The harvesting couple
Zurich, Jakob Georg Röttinger, 1898
Stained glass with lead came; mass-dyed glass, schwarzlot, silver stain, enamels. Wooden frame
In light: H 196 cm, W 131 cm; with frame: H 209, W 144
Vitromusée Romont, VMR 679
This stained glass window comes from a luxurious Art Nouveau villa from the mountain village Engi (Canton of Glarus in Eastern Switzerland). The house was built in 1898 by the wealthy industrialist Jakob Schuler-Brunner (1846 – 1922) for his daughter Rahel. He operated a printing press in Glarus and large spinning and weaving mills in Mels (St. Gallen). From 1896 onwards he concentrated exclusively on the textile industry in Mels.
Rahel was the only child of Jakob Schuler and his wife Rosina Brunner (1853 – 1919). She was married in May 1898, aged 21, to Alfred Leonhard Blumer, the son of another textile industrialist, Leonhard Blumer. The latter had founded the weaving mill Sernfthal in Engi, which is still in operation today under the name WESETA.
The opulent villa in Engi was the wedding present of the father of the bride to the young couple, and must have given an impression of magnificence in the then small and modest village of Engi.
The window was located in the south-east of the villa facing the garden, part of a glass-encased veranda. It shows a young couple picking fruit from a tree: the man stands on a ladder and passes the fruit he picks from the branches down to the woman, who catches it in her wide skirts. The representation is intended as a metaphor for married partnership, which yields fruit through shared labour. The Mediterranean landscape and antique-style clothing – e.g. the Phrygian cap – suggest a connection with Greek mythology: the goddess Gaia, mother earth, gifts the bridal couple Zeus and Hera a tree laden with golden apples as symbols of love and fertility.
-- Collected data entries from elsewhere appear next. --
Relaxed structures: Pm-3m TbZn(100) on I4/mmm Mn3Ga(001)

5 cells of TbZn(100) on 4 of Mn3Ga(001), with [02-1] along [100]; the film is strained by −4.1% and −4.1% in the plane and +4.4% along its normal. The learned potential PET-MAD placed the film on the substrate, for up to three pairs of terminations. DFT then relaxed up to 6 Å on each side of the interface, with the rest of the substrate held and the rest of the film rigid, and the same atoms of each slab alone.

The interface (16 Ga, 48 Mn, 20 Tb and 20 Zn atoms), relaxed in r2SCAN+rVV10:
104
Lattice="7.605 0 0 0 7.605 0 0 0 40.96" pbc="T T F"
Mn 0 0 6.758
Mn 3.802 0 6.758
Ga 1.901 1.901 6.758
Ga 5.704 1.901 6.758
Mn 0 3.802 6.758
Mn 3.802 3.802 6.758
Ga 1.901 5.704 6.758
Ga 5.704 5.704 6.758
Mn 1.901 0 8.578
Mn 5.704 0 8.578
Mn 0 1.901 8.578
Mn 3.802 1.901 8.578
Mn 1.901 3.802 8.578
Mn 5.704 3.802 8.578
Mn 0 5.704 8.578
Mn 3.802 5.704 8.578
Ga 0 0 10.397
Ga 3.802 0 10.397
Mn 1.901 1.901 10.397
Mn 5.704 1.901 10.397
Ga 0 3.802 10.397
Ga 3.802 3.802 10.397
Mn 1.901 5.704 10.397
Mn 5.704 5.704 10.397
Mn 1.901 0 12.217
Mn 5.704 0 12.217
Mn 0 1.901 12.217
Mn 3.802 1.901 12.217
Mn 1.901 3.802 12.217
Mn 5.704 3.802 12.217
Mn 0 5.704 12.217
Mn 3.802 5.704 12.217
Mn 0 0 14.037
Mn 3.802 0 14.037
Ga 1.901 1.901 14.037
Ga 5.704 1.901 14.037
Mn 0 3.802 14.037
Mn 3.802 3.802 14.037
Ga 1.901 5.704 14.037
Ga 5.704 5.704 14.037
Mn 5.702 0.007 15.832
Mn 3.807 1.906 15.825
Mn 7.603 1.909 15.827
Mn 1.898 3.807 15.823
Mn 5.705 3.8 15.823
Mn 0 5.702 15.827
Mn 3.797 5.702 15.823
Mn 1.899 7.603 15.824
Ga 0.001 0.018 17.582
Ga 3.792 0.003 17.575
Mn 1.901 1.921 17.643
Mn 5.711 1.923 17.649
Ga 3.801 3.792 17.599
Ga 7.603 3.803 17.608
Mn 1.888 5.697 17.628
Mn 5.697 5.689 17.625
Mn 3.835 1.899 19.448
Mn 3.778 5.668 19.385
Mn 7.588 5.726 19.417
Mn 1.883 0.023 19.483
Mn 5.689 0.063 19.456
Mn 0.023 1.945 19.503
Mn 1.899 3.822 19.633
Mn 5.692 3.749 19.655
Zn 5.756 5.794 21.134
Zn 7.529 0.217 21.324
Zn 1.573 5.837 21.35
Zn 3.696 7.284 21.279
Zn 2.29 1.921 21.378
Tb 0.094 3.5 22.308
Tb 3.648 4.465 22.666
Tb 5.152 1.508 22.774
Tb 1.893 0.153 23.544
Tb 6.606 6.209 23.713
Zn 1.477 5.081 24.802
Zn 2.745 2.626 24.89
Zn 5.797 3.65 24.854
Zn 7.155 1.24 24.951
Zn 4.218 7.01 25.085
Tb 1.976 0.156 26.885
Tb 5.018 1.677 26.885
Tb 0.455 3.198 26.885
Tb 3.497 4.719 26.885
Tb 6.539 6.24 26.885
Zn 7.3 0.917 28.736
Zn 2.737 2.438 28.736
Zn 5.779 3.959 28.736
Zn 1.216 5.48 28.736
Zn 4.258 7.001 28.736
Tb 1.976 0.154 30.569
Tb 5.018 1.675 30.569
Tb 0.455 3.196 30.569
Tb 3.497 4.717 30.569
Tb 6.538 6.238 30.569
Zn 7.299 0.915 32.473
Zn 2.736 2.436 32.473
Zn 5.778 3.957 32.473
Zn 1.215 5.478 32.473
Zn 4.257 6.999 32.473
Tb 1.975 0.149 34.217
Tb 5.017 1.67 34.217
Tb 0.454 3.191 34.217
Tb 3.496 4.712 34.217
Tb 6.538 6.233 34.217

The strained slab of Pm-3m TbZn(100) alone (20 Tb and 20 Zn atoms), relaxed in r2SCAN+rVV10:
40
Lattice="7.605 0 0 0 7.605 0 0 0 25.92" pbc="T T F"
Zn 7.269 0.953 6.476
Zn 2.706 2.474 6.476
Zn 5.748 3.995 6.476
Zn 1.185 5.516 6.476
Zn 4.227 7.037 6.476
Tb 1.946 0.192 8.268
Tb 4.988 1.713 8.268
Tb 0.425 3.234 8.268
Tb 3.467 4.755 8.268
Tb 6.509 6.276 8.268
Zn 7.269 0.953 10.154
Zn 2.707 2.474 10.154
Zn 5.748 3.995 10.154
Zn 1.185 5.516 10.154
Zn 4.228 7.037 10.154
Tb 1.946 0.193 12.027
Tb 4.988 1.714 12.027
Tb 0.425 3.235 12.027
Tb 3.467 4.756 12.027
Tb 6.509 6.277 12.027
Zn 7.269 0.953 13.878
Zn 2.706 2.474 13.878
Zn 5.748 3.995 13.878
Zn 1.185 5.516 13.878
Zn 4.227 7.037 13.878
Tb 1.945 0.191 15.711
Tb 4.987 1.712 15.711
Tb 0.424 3.233 15.711
Tb 3.466 4.754 15.711
Tb 6.508 6.275 15.711
Zn 7.269 0.951 17.616
Zn 2.706 2.472 17.616
Zn 5.748 3.993 17.616
Zn 1.185 5.514 17.616
Zn 4.227 7.035 17.616
Tb 1.944 0.185 19.359
Tb 4.986 1.706 19.359
Tb 0.423 3.228 19.359
Tb 3.465 4.748 19.359
Tb 6.507 6.269 19.359

The strained slab of Pm-3m TbZn(100) alone (20 Tb and 20 Zn atoms), relaxed in r2SCAN+rVV10:
40
Lattice="7.605 0 0 0 7.605 0 0 0 25.92" pbc="T T F"
Tb 7.602 0.005 6.662
Tb 3.039 1.526 6.662
Tb 6.081 3.047 6.662
Tb 1.518 4.568 6.662
Tb 4.56 6.089 6.662
Zn 5.32 0.766 8.396
Zn 0.757 2.287 8.396
Zn 3.799 3.808 8.396
Zn 6.841 5.329 8.396
Zn 2.278 6.85 8.396
Tb 7.602 0.005 10.201
Tb 3.039 1.526 10.201
Tb 6.081 3.047 10.201
Tb 1.518 4.568 10.201
Tb 4.56 6.089 10.201
Zn 5.321 0.766 12.042
Zn 0.757 2.287 12.042
Zn 3.8 3.808 12.042
Zn 6.841 5.329 12.042
Zn 2.279 6.85 12.042
Tb 7.602 0.005 13.893
Tb 3.039 1.526 13.893
Tb 6.081 3.047 13.893
Tb 1.518 4.568 13.893
Tb 4.56 6.089 13.893
Zn 5.323 0.767 15.755
Zn 0.76 2.288 15.755
Zn 3.802 3.809 15.755
Zn 6.844 5.33 15.755
Zn 2.281 6.851 15.755
Tb 7.601 0.001 17.608
Tb 3.038 1.522 17.608
Tb 6.08 3.043 17.608
Tb 1.517 4.564 17.608
Tb 4.559 6.085 17.608
Zn 5.321 0.763 19.36
Zn 0.758 2.284 19.36
Zn 3.8 3.805 19.36
Zn 6.842 5.326 19.36
Zn 2.279 6.847 19.36

The interface (16 Ga, 48 Mn, 20 Tb and 20 Zn atoms), relaxed in r2SCAN+rVV10:
104
Lattice="7.605 0 0 0 7.605 0 0 0 40.96" pbc="T T F"
Mn 1.901 0 6.755
Mn 5.704 0 6.755
Mn 0 1.901 6.755
Mn 3.802 1.901 6.755
Mn 1.901 3.802 6.755
Mn 5.704 3.802 6.755
Mn 0 5.704 6.755
Mn 3.802 5.704 6.755
Ga 0 0 8.575
Ga 3.802 0 8.575
Mn 1.901 1.901 8.575
Mn 5.704 1.901 8.575
Ga 0 3.802 8.575
Ga 3.802 3.802 8.575
Mn 1.901 5.704 8.575
Mn 5.704 5.704 8.575
Mn 1.901 0 10.394
Mn 5.704 0 10.394
Mn 0 1.901 10.394
Mn 3.802 1.901 10.394
Mn 1.901 3.802 10.394
Mn 5.704 3.802 10.394
Mn 0 5.704 10.394
Mn 3.802 5.704 10.394
Mn 0 0 12.214
Mn 3.802 0 12.214
Ga 1.901 1.901 12.214
Ga 5.704 1.901 12.214
Mn 0 3.802 12.214
Mn 3.802 3.802 12.214
Ga 1.901 5.704 12.214
Ga 5.704 5.704 12.214
Mn 1.901 0 14.034
Mn 5.704 0 14.034
Mn 0 1.901 14.034
Mn 3.802 1.901 14.034
Mn 1.901 3.802 14.034
Mn 5.704 3.802 14.034
Mn 0 5.704 14.034
Mn 3.802 5.704 14.034
Mn 1.909 1.899 15.85
Mn 5.702 1.902 15.847
Ga 0.004 3.802 15.841
Mn 5.703 5.7 15.84
Ga 0.002 7.603 15.847
Ga 3.806 0.001 15.866
Ga 3.808 3.803 15.857
Mn 1.911 5.705 15.857
Mn 7.602 1.916 17.638
Mn 1.902 3.8 17.649
Mn 5.723 7.595 17.649
Mn 3.81 1.918 17.669
Mn 5.73 3.798 17.67
Mn 3.837 5.691 17.678
Mn 7.593 5.686 17.652
Mn 1.888 7.604 17.674
Ga 1.83 1.912 19.399
Ga 5.728 1.87 19.418
Ga 1.869 5.708 19.363
Mn 3.905 0.02 19.475
Mn 3.831 3.82 19.524
Ga 5.799 5.684 19.487
Mn 7.51 0.023 19.592
Mn 0.047 3.794 19.64
Zn 1.905 7.523 21.105
Zn 3.405 2.02 21.359
Zn 5.785 3.335 21.41
Zn 2.051 4.312 21.434
Zn 4.17 5.807 21.393
Tb 7.243 5.61 22.422
Tb 5.38 0.665 22.798
Tb 0.77 2.127 22.757
Tb 3.985 3.853 23.563
Tb 2.494 6.805 23.699
Zn 6.474 3.079 24.941
Zn 1.344 4.362 24.865
Zn 7.533 7.55 24.898
Zn 5.105 6.192 24.965
Zn 3.254 1.544 25.112
Tb 5.532 0.753 26.902
Tb 0.969 2.274 26.902
Tb 4.011 3.795 26.902
Tb 7.053 5.316 26.902
Tb 2.49 6.837 26.902
Zn 3.25 1.514 28.753
Zn 6.292 3.034 28.753
Zn 1.729 4.556 28.753
Zn 4.771 6.077 28.753
Zn 0.208 7.598 28.753
Tb 5.531 0.751 30.586
Tb 0.968 2.272 30.586
Tb 4.01 3.793 30.586
Tb 7.052 5.314 30.586
Tb 2.489 6.835 30.586
Zn 3.249 1.512 32.491
Zn 6.291 3.033 32.491
Zn 1.728 4.553 32.491
Zn 4.77 6.074 32.491
Zn 0.207 7.596 32.491
Tb 5.53 0.746 34.234
Tb 0.967 2.267 34.234
Tb 4.009 3.788 34.234
Tb 7.051 5.309 34.234
Tb 2.488 6.83 34.234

In the upper corners are the crests of both families: to the right the arms of the Schuler family, to the left that of the Blumers. Between them is the crest of the Canton of Glarus with Saint Fridolin. The stained glass was designed and executed by the Zurich based artist Jakob Georg Röttinger (1862 – 1913), son of the glass painter Johann Jakob Röttinger (1817 – 1877), who had immigrated from Nuremberg. Röttinger was one of the most celebrated glass painters in Switzerland around 1900. The design of the window – with the family crests changed and additions to the lower corners – was integrated into the workshop’s catalogue and served Röttinger as a sample to present to potential clients.
Rahel Schuler’s husband Alfred Leonhard Blumer had inherited his father’s business and initially continued to run it successfully. In the late 1930s, however, following the Great Depression, the Blumer-Schuler’s lost practically all their property, including the resplendent villa in Engi. The window was removed from its original location in the 1980s, after another change in ownership.